Your task is to repeat exactly the lines below between the line holding "11.72 eV | - |" and the line holding "neighbor 2.388 Å", inclusive, and only those.

*** Supplied data Section Begins ***

Computed values

Within HISS, cubic Ag3KSe4Zr (space group P-43m) (+1.6% uniaxial strain along [110]) is found to have a calculated Eg^dir of 3.196 eV, an elastic strain energy of 0.295 meV atom⁻¹ and a tension-positive uniaxial stress of 0.197 GPa.
Within DFT-HSE06, rhombohedral AsCaISr (space group R3m) is found to have a calculated Eg^dir of 2.524 eV and a direction-averaged hole mass mh (harmonic mean) of 0.622 m_e.
orthorhombic HfMgO3 (space group Cmcm) was studied in DFT-PBEsol, where its calculated Eg^dir equals 3.586 eV.
monoclinic Ge2Se3Sn2Te (space group Pm) (+4.5% uniaxial strain along [010]) was studied in DFT-HSE06, where its calculated Eg^dir equals 1.001 eV.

Computed values

In experiments on C2CdMgO6 (R-3), the volume is 10.30 Å³/atom (diffraction). At the PET-OMat-S (machine-learned potential) level, dolomite-type C2CdMgO6 shows an average volume per atom of 10.8 Å^3/atom.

Computed values

TaWMoAs3 (R3) by r2SCAN -> lowest zone-center optical phonon frequency (negative if imaginary) 121.1 cm-1
chalcopyrite MgGeAs2, at a pressure of 1.5 GPa by PBEsol -> lowest zone-center optical phonon frequency (negative if imaginary) 57.87 cm-1
SrCO3 (R3m, rhombohedral), +0.75% axial strain in the [0001] direction by SevenNet-0 (machine-learned potential) -> V/N 14 Å3/atom [measured: unstrained SrCO3 (Pnma): volume = 12.84 Å³/atom (diffraction)]
BaZn2GeAl (I4mm, tetragonal) by PBEsol -> V/N 21 Å3/atom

compound & space group & functional & magnetic polarization J [T] & P(EF) [%] \\
\hline
La5Sn2Si & Pbam & r2SCAN & 0.12 & 34 \\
DFT results

According to GAM, MoPt3 (P63/mmc) has a volume of 16 Å³ per atom.
At the MS2 level, CsTlIn2I4 (P2/m) shows a calculated band gap of 2.1 eV.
HfTi2Nb (P4/mmm, #123) / r²SCAN / ε2^inter(0.5 eV) 59 / ε2^inter(0.75 eV) 56 / ε2^inter(1 eV) 51 / ε2^inter(1.25 eV) 40 / ε2^inter(1.5 eV) 25 / ε2^inter(2 eV) 15
CaCu5-type LaCu5 / r²SCAN / ε2^inter(3 eV) 11 / ε2^inter(5 eV) 7.6
Ca3Ag8 (C2/m, #12) / r²SCAN / ε2^inter(3 eV) 2.6 / ε2^inter(5 eV) 4.4
MgZr3Al (Cmcm) / r²SCAN / ε2^inter(3 eV) 15 / ε2^inter(5 eV) 6.9
MoAgZn2 (P4/mmm, #123) / r²SCAN / ε2^inter(3 eV) 18 / ε2^inter(5 eV) 8.7
SrPd2Au (R-3m, #166) / r²SCAN / ε2^inter(3 eV) 9.5 / ε2^inter(5 eV) 4.7
Rh3Zn3Ga (Cmmm, #65) / r²SCAN / ε2^inter(0.5 eV) 22 / ε2^inter(0.75 eV) 16 / ε2^inter(1 eV) 17 / ε2^inter(1.25 eV) 18 / ε2^inter(1.5 eV) 19 / ε2^inter(2 eV) 18
Y2Ni3RuGe4 (P-4m2, #115) / r²SCAN / ε2^inter(0.5 eV) 52 / ε2^inter(0.75 eV) 51 / ε2^inter(1 eV) 34 / ε2^inter(1.25 eV) 28 / ε2^inter(1.5 eV) 24 / ε2^inter(2 eV) 14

Calculated properties

With r2SCAN meta-GGA, we obtain for an O atom (bonded to 3 In and 1 Zn at 1.98 to 2.35 Å) in a-InGaZnO (In:Ga:Zn = 5:1:6) (defect-free, quenched sample 2) (remark: such values missed their lab check; a learned potential made the glass) a ¹⁷O quadrupolar coupling constant C_Q of -3.52 MHz and a quadrupolar asymmetry parameter ηQ of 0.31.
Calculations on an In atom (bonded to 5 O; 3.90 Å from the defect) at an O vacancy holding one H (charge +1; as H on metal; the missing O was bonded to 1 In and 3 Ga; nearest metals Ga at 1.8 Å, In at 2.0 Å, Ga at 2.5 Å, Ga at 2.7 Å and Ga at 3.0 Å) in In-Ga-O in the amorphous phase (In:Ga at. ratio 1:1) with r2SCAN meta-GGA (remark: not checked against measurements; a learned potential made the glass; without the cell's charged background, about 0.2 eV higher per unit of positive charge; with the core hole its sign may differ) yield an initial-state contribution to the In 1s binding energy shift from the average over In atoms in the defect-free film of 0.34 eV and an initial-state contribution to the In 1s binding energy shift, referenced to the same atom with no defect present of 0.10 eV.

| formula | space group | case | theory | remark | result | experiment |
|---|---|---|---|---|---|---|
| MgSn<sub>2</sub>SSe<sub>2</sub> | P-3m1, No. 164 | Cl dopant on a S site, 1 in 4 | DFT (PBE) | doubtful | energy of substitution 0.22 eV | - |
| VP<sub>2</sub>O<sub>7</sub> | P2<sub>1</sub>, No. 4 | - | r2SCAN meta-GGA | - | volume per atom 12.6 A^3/atom | volume = 12.38 Å³/atom (diffraction) |
| rock-salt PbSe | Fm-3m | - | DFT (PBE) | - | ΔE<sub>f</sub> -0.57 eV per atom | formation enthalpy = -24.6 kcal/mol (clausthalite) |
| γ-stannous fluoride(1 0 1) surface | - | 8.6 Å film | DFT (PBEsol) | - | z<sub>max</sub> − z<sub>min</sub> of the slab's atomic positions 7.357 Å | - |
| TiGeO<sub>4</sub>(1 0 0) surface | Pmn2<sub>1</sub>, No. 31 | 8.7 Å film | HSEsol | - | computed direct band gap 3.847 eV | - |
| LaBC | I4mm, No. 107 | Ca dopant on a La site, 1 in 8 | LAK | doubtful: it includes the strain energy of another functional's geometry | energy of substitution 1.87 eV | - |
| InGaAl2As2Sb2 | Fmm2 | - | PBE+D3(BJ) | - | volume per atom 27.3 A^3/atom | - |
| YTeF(1 0 0) surface | P4/nmm, No. 129 | 10.1 Å film | PBE0@PBE | - | computed direct band gap 2.447 eV | - |
| ordered Sc<sub>0.25</sub>Al<sub>0.75</sub>N | Pm-3m, No. 221 | O dopant on a N site (next to 6 Al), 6.25% O | HSE06 hybrid DFT | doubtful | net magnetic moment of the simulation cell (spin only) 0.000 μB; largest single-site spin moment (m<sub>max</sub>) 0.000 μB | - |
| 4H-silver(0001) surface | P6<sub>3</sub>/mmc, No. 194 | 4.8 Å film | r2SCAN meta-GGA | doubtful | average DOS within approximately ±0.2 eV of the Fermi level 0.283 states/eV per atom | - |
| La<sub>4</sub>Ti<sub>5</sub>Te<sub>3</sub>O<sub>24</sub> | P1, No. 1 | neutral missing Ti atom (site 1 of 5), 36-atom cell, from the pure elements | r2SCAN meta-GGA | doubtful: it includes the strain energy of another functional's geometry | formation energy E<sub>f</sub> 11.72 eV | - |
| ZrSnS<sub>2</sub>Se<sub>2</sub> | Pm, No. 6 | As dopant on a Se site (next to 2 Sn and 1 Zr), 1 in 8 | PBE+D3(BJ) | - | unit cell dimension a 5.721 Å; b 3.715 Å; lattice constant c 6.675 Å; average distance from the impurity site to the 3 nearest atoms 2.765 Å; relative change in volume per atom -0.957 % | - |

* orthorhombic AuPdV in Pmmm, -1% uniaxial strain along [001]: GGA-PBEsol DOS near E_F (about ±0.2 eV) 0.755 states/eV per atom, strain energy 1.122 meV atom⁻¹, uniaxial stress σ (positive in tension) -2.405 GPa
* trigonal HgCd5SSe5 in P3m1: PET-MAD-S 1.6 (machine-learned potential) (remark: without LO-TO splitting) highest Γ-point phonon frequency 266 cm-1
* orthorhombic HgPb2SeTe2 in Imm2: LDA (VWN) DOS near E_F (about ±0.2 eV) 0.353 states/eV per atom
* orthorhombic GaAl5P5As in Pmm2, +2.25% shear strain between [001] and [010]: HSE average nearest-neighbor distance ⟨d_NN⟩ 2.371 Å, shortest Ga–X distance (X in the first shell) 2.367 Å, distance from Ga to its farthest first-shell neighbor 2.388 Å
* 2H-CuAlO2 in P63/mmc, +2.4% uniaxial strain along [11-20]: PET-OMat-S (machine-learned potential) strain energy 4.306 meV atom⁻¹, uniaxial stress σ (positive in tension) 5.525 GPa
* rhombohedral SnLa2Br2 in R-3m, +1% biaxial strain in the (0001) plane: DFT-LDA calculated minimum vertical band gap 0.460 eV
* rhombohedral MoTiS3Se in R3m: r2SCAN+rVV10 DOS near E_F (about ±0.2 eV) 0.344 states/eV per atom
* orthorhombic Ga3PtY4 in Imm2, at 1 GPa: HSE volume 23.3 A^3/atom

Simulation summary

monoclinic Mo4Mn5CrFe2 (C2/m, monoclinic) / DFT (PBEsol) (remark: doubtful: the average over energy may be far from the value at the Fermi level itself, and can even change the other way) / DOS near E_F (about ±0.4 eV): 1.239 states/eV per atom
LiRhSe2 (P-3m1) / PBEsol+DMFT / computed electronic band gap: 0.77 eV
tetragonal BaMgAu2Ga (I-4m2, tetragonal), In_{Au} center, 1-in-10 replacement / DFT (PBEsol) / ΔE_sub: 0.67 eV
monoclinic Ca2AlGeAs(010) (P21/m, monoclinic), 4.2 Å thick film / SevenNet-0 (machine-learned potential) / surface energy: 0.71 J/m²
rhombohedral Cd4Se3Te (R3m, rhombohedral), Br_{Se} center (site 3 of 3), 1-in-12 replacement / DFT (PBEsol) / computed energy gap between occupied and unoccupied states: 0.000 eV
cubic MgHfIr2(110) (Fm-3m, cubic), 11.2 Å thick film / PET-OMat-S (machine-learned potential) / surface energy: 1.91 J/m²
HfTa2Ge2 (P4/mbm) / hybrid DFT (HSE06) / DOS near E_F (about ±0.4 eV): 0.238 states/eV per atom
Pt2Au19Cu14 (P1), close pair / EAM (force field) / pair interaction energy E_int (negative values indicate attraction): -0.113 eV
monoclinic BaSrSnGe (C2, monoclinic) / optB86b-vdW / DOS near E_F (about ±0.4 eV): 0.436 states/eV per atom
monoclinic Ca2Pd2TeSeO12 (C2, monoclinic) / optB86b-vdW (remark: doubtful: it includes the strain energy of another functional's geometry) / formation energy referenced to the P312 phases of CaPdSeO6 and CaPdTeO6: 1.962 meV per atom
rhombohedral Hf5Ti2C3N4 (R3m, rhombohedral), Zr_{Hf} center (site 5 of 5), Zr doping level: 20% / DFT (r2SCAN) / a: 3.191 Å / c lattice constant: 54.57 Å / average distance from the impurity site to the 6 nearest atoms: 2.319 Å / ΔV/V (per-atom volumes): 0.667 %
tetragonal HoAgTe2(001) (P-421m, tetragonal), 9.3 Å thick film / DFT (PBEsol) / magnetization M: 0.97 Bohr magnetons per atom
NbPt3Al2 (P4/mmm), (101) surface, 13.7 Å film / hybrid DFT (HSE06) (remark: doubtful: it includes the strain energy of another functional's geometry) / surface energy: 2.09 J/m²
FeRhCoGa (F-43m), (110) surface, 8.2 Å film / DFT (LDA) / magnetization M: 1.13 Bohr magnetons per atom
monoclinic Hf3ZrC2N2(010) (C2/m, monoclinic), 8.1 Å thick film / hybrid DFT (HSE06) (remark: doubtful: it includes the strain energy of another functional's geometry) / surface energy: 3.38 J/m²
trigonal Nb3WSi2C6 (P3m1, trigonal), neutral V_{C} center (site 5 of 6), 36-atom supercell, referenced to the pure elements / rev-vdW-DF2 (remark: doubtful: it includes the strain energy of another functional's geometry) / E_f: 1.12 eV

{"formula": "VSSe", "case": "sheet", "xc": "rSCAN", "remark": "doubtful", "work function [eV]": 5.37}
{"formula": "ZrSnSe3Te", "case": "sheet, -1.5% biaxial strain in its plane", "xc": "r2SCAN+rVV10+SOC", "remark": "doubtful", "work function [eV]": 5.39}
{"formula": "SnTiSe4", "case": "2D sheet", "xc": "rSCAN", "work function [eV]": 5.92}
{"formula": "MoTiPdSe6", "case": "2D sheet", "xc": "vdW-DF-cx", "remark": "doubtful", "work function [eV]": 5.38}
{"formula": "Al2TeI2", "case": "2D sheet", "xc": "PW91", "work function [eV]": 3.87}
{"formula": "ZnSiS3", "case": "2D sheet", "xc": "DFT-LDA", "remark": "doubtful", "work function [eV]": 5.27}
{"formula": "Ti2S3Se", "case": "sheet, on the lattice of Mo2S3Se", "xc": "GGA-PBEsol", "remark": "doubtful", "work function [eV]": 5.74}
{"formula": "FeSe (iron monoselenide)", "case": "2D sheet, -1.6% biaxial strain in its plane", "xc": "GGA-PBE", "remark": "doubtful", "work function [eV]": 4.29}
{"formula": "NbS2", "case": "sheet", "xc": "GGA-PBEsol", "work function [eV]": 6.10}
{"formula": "Sc3InSeTe5", "case": "2D sheet, on the lattice of BiSc3SeTe5", "xc": "GGA-PBEsol", "remark": "doubtful", "work function [eV]": 5.10}
{"formula": "TiHfS2Se2", "case": "2D sheet, +1.6% uniaxial strain along a shortest lattice vector", "xc": "PBEsol+SOC", "remark": "doubtful", "work function [eV]": 5.45}
{"formula": "WS2 (tungsten(IV) sulfide)", "case": "2D sheet", "xc": "vdW-DF-C09", "remark": "doubtful", "work function [eV]": 5.65}
{"formula": "VHfS4", "case": "2D sheet", "xc": "r2SCAN+rVV10", "work function [eV]": 6.23}
{"formula": "Hf3ZrSe7Te", "case": "sheet", "xc": "GGA-PBE", "remark": "doubtful", "work function [eV]": 4.98}
{"formula": "MgCuAsBr", "case": "2D sheet", "xc": "GGA-PBE", "remark": "doubtful", "work function [eV]": 5.23}
{"formula": "Ce2TeI2", "case": "sheet", "xc": "DFT-LDA", "work function [eV]": 3.97}
{"formula": "Ga3Au3Se4Te2", "case": "2D sheet, on the lattice of In3Ga3Se4Te2", "xc": "GGA-PBE", "remark": "doubtful", "work function [eV]": 5.41}
{"formula": "HfSnSe4", "case": "sheet, on the lattice of HfSnS4", "xc": "DFT-LDA", "remark": "doubtful", "work function [eV]": 5.81}
{"formula": "NbTaPdSe6", "case": "2D sheet, on the lattice of PdTaNbS6", "xc": "GGA-PBE", "work function [eV]": 5.01}
{"formula": "VZrSe4", "case": "sheet, +2.4% biaxial strain in its plane", "xc": "GGA-PBEsol", "work function [eV]": 5.60}
{"formula": "VZr3S8", "case": "2D sheet", "xc": "GGA-PBE", "work function [eV]": 5.86}
{"formula": "ordered W0.5Mo0.5Te2", "case": "2D sheet", "xc": "GGA-PBE", "work function [eV]": 4.41}
{"formula": "MgP2ZrS6", "case": "2D sheet", "xc": "GGA-PBEsol", "remark": "doubtful: the cells may be in different spin or electronic states, so their differences needn't come from the stated change", "work function [eV]": 4.35}
{"formula": "TiZrSe2Te2", "case": "2D sheet, +1.5% biaxial strain in its plane", "xc": "HSE", "remark": "doubtful", "work function [eV]": 4.96}
{"formula": "VSTe", "case": "2D sheet", "xc": "GGA-PBE", "remark": "doubtful", "work function [eV]": 4.46}
{"formula": "WTaSe4", "case": "2D sheet", "xc": "DFT-LDA", "work function [eV]": 5.66}
{"formula": "VGe2As", "case": "2D sheet, +0.5% biaxial strain in its plane", "xc": "r2SCAN+rVV10", "remark": "doubtful", "work function [eV]": 4.60}
{"formula": "VSe2 (vanadium(IV) selenide)", "case": "2D sheet", "xc": "DFT-LDA", "remark": "doubtful", "work function [eV]": 5.24}
{"formula": "TiCoO2Br2", "case": "2D sheet", "xc": "DFT-LDA", "remark": "doubtful", "work function [eV]": 5.48}
{"formula": "ordered W0.5Mo0.5O3", "case": "2D sheet, +2% biaxial strain in its plane", "xc": "GGA-PBEsol", "remark": "doubtful", "work function [eV]": 8.43}
{"formula": "Sc4COCl4", "case": "2D sheet", "xc": "r²SCAN", "work function [eV]": 4.32}
{"formula": "CuCdBr4", "case": "2D sheet", "xc": "GGA-PBE", "work function [eV]": 6.43}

*** Supplied data Section Ends ***

> **Task answer**
| La<sub>4</sub>Ti<sub>5</sub>Te<sub>3</sub>O<sub>24</sub> | P1, No. 1 | neutral missing Ti atom (site 1 of 5), 36-atom cell, from the pure elements | r2SCAN meta-GGA | doubtful: it includes the strain energy of another functional's geometry | formation energy E<sub>f</sub> 11.72 eV | - |
| ZrSnS<sub>2</sub>Se<sub>2</sub> | Pm, No. 6 | As dopant on a Se site (next to 2 Sn and 1 Zr), 1 in 8 | PBE+D3(BJ) | - | unit cell dimension a 5.721 Å; b 3.715 Å; lattice constant c 6.675 Å; average distance from the impurity site to the 3 nearest atoms 2.765 Å; relative change in volume per atom -0.957 % | - |

* orthorhombic AuPdV in Pmmm, -1% uniaxial strain along [001]: GGA-PBEsol DOS near E_F (about ±0.2 eV) 0.755 states/eV per atom, strain energy 1.122 meV atom⁻¹, uniaxial stress σ (positive in tension) -2.405 GPa
* trigonal HgCd5SSe5 in P3m1: PET-MAD-S 1.6 (machine-learned potential) (remark: without LO-TO splitting) highest Γ-point phonon frequency 266 cm-1
* orthorhombic HgPb2SeTe2 in Imm2: LDA (VWN) DOS near E_F (about ±0.2 eV) 0.353 states/eV per atom
* orthorhombic GaAl5P5As in Pmm2, +2.25% shear strain between [001] and [010]: HSE average nearest-neighbor distance ⟨d_NN⟩ 2.371 Å, shortest Ga–X distance (X in the first shell) 2.367 Å, distance from Ga to its farthest first-shell neighbor 2.388 Å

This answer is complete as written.